WISDOM, Circuit Judge:
This case is before the Court on the issue of the liability of the defendant, Carolyn Lazarowitz Brafman, as an alleged transferee of the Estate of Abraham Lazarowitz, for unpaid estate taxes.
The executors of the Estate of Lazarowitz failed to file a timely estate tax return. On July 29, 1952, the executors filed a return with a check for the tax due as shown on the return. June 29, 1955, the Director of Internal Revenue notified the executors that there was a gross deficiency in taxes paid of $19,241.49, together with a penalty of twenty percent. The executors challenged the deficiency in a proceeding in the Tax Court, and the matter was settled by a written stipulation executed on June 11, 1956.

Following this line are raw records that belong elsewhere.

With hybrid DFT (HSE06), we obtain for Ta4Ga3Al (Pmm2) (+0.5% uniaxial strain along [001]) a volume of 16.3 Å³ per atom.
Calculations on Ca2MgO3 (Immm) with DFT (PBEsol) yield a volume of 12.2 Å³ per atom.
Calculations on Ni5AgCu4Al2 (Cm) with DFT (r2SCAN) yield a volume of 11.7 Å³ per atom.
Calculations on TaMo6 (Fmmm) with PET-OMAD-S (machine-learned potential) yield a volume of 15.6 Å³ per atom.
With DFT (PBEsol), we obtain for Au3PSe4 (Pmn21) a volume of 23.3 Å³ per atom.
Calculations on MgPtNiIn (F-43m) (at 4 GPa) with TM yield a volume of 15.0 Å³ per atom.
With DFT (PBEsol), we obtain for La3TiSb5 (P63/mcm) (-1% uniaxial strain along [11-20]) a volume of 26.5 Å³ per atom.
With DFT (r2SCAN), we obtain for HgCuO (P21/m) a volume of 17.2 Å³ per atom.
Calculations on TiMnCoGa (F-43m) (biaxially strained by -2.4% in the (001) plane) with DFT (PBEsol) yield a volume of 11.8 Å³ per atom.
Calculations on TiW2Mo4Al (R3m) (+1% uniaxial strain along [0001]) with EAM (force field) yield a volume of 16.3 Å³ per atom.
With hybrid DFT (HSE06), we obtain for ordered GaAs0.4Sb0.6 (I-4m2) (uniaxial [110] strain of +0.8%) a volume of 26.5 Å³ per atom.
With DFT (PBEsol), we obtain for CsTiI3 (P63/mmc) (+2% biaxial strain in the (10-10) plane) a volume of 37.5 Å³ per atom.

The United States filed this suit for collection against Carolyn Brafman, as transferee, July 23, 1962. The Government contends that her contingent interest passed to Carolyn at the time of her father's death, and that the value of the interest as of that moment is ascertainable by recognized actuarial principles based upon the joint life expectancy of Carolyn and her mother. The Government seeks to collect its assessment against Carolyn Brafman on the theory that she holds the proceeds of the policies in trust. The Government concedes that a suit against her based on her personal liability would be barred by the statute limitations. Mrs. Brafman contends that the value of her contingent interest at the date of the decedent's death was too speculative to be ascertainable. She denies that the payments she receives are subject to a trust for the payment of the estate tax. The district court entered judgment for the Government for $6,136.23 Mrs. Brafman had already received plus $3,933.70 withheld by the insurance company. The Court held that future amounts receivable by Mrs. Brafman must be turned over to the United States until the entire tax deficiency is extinguished.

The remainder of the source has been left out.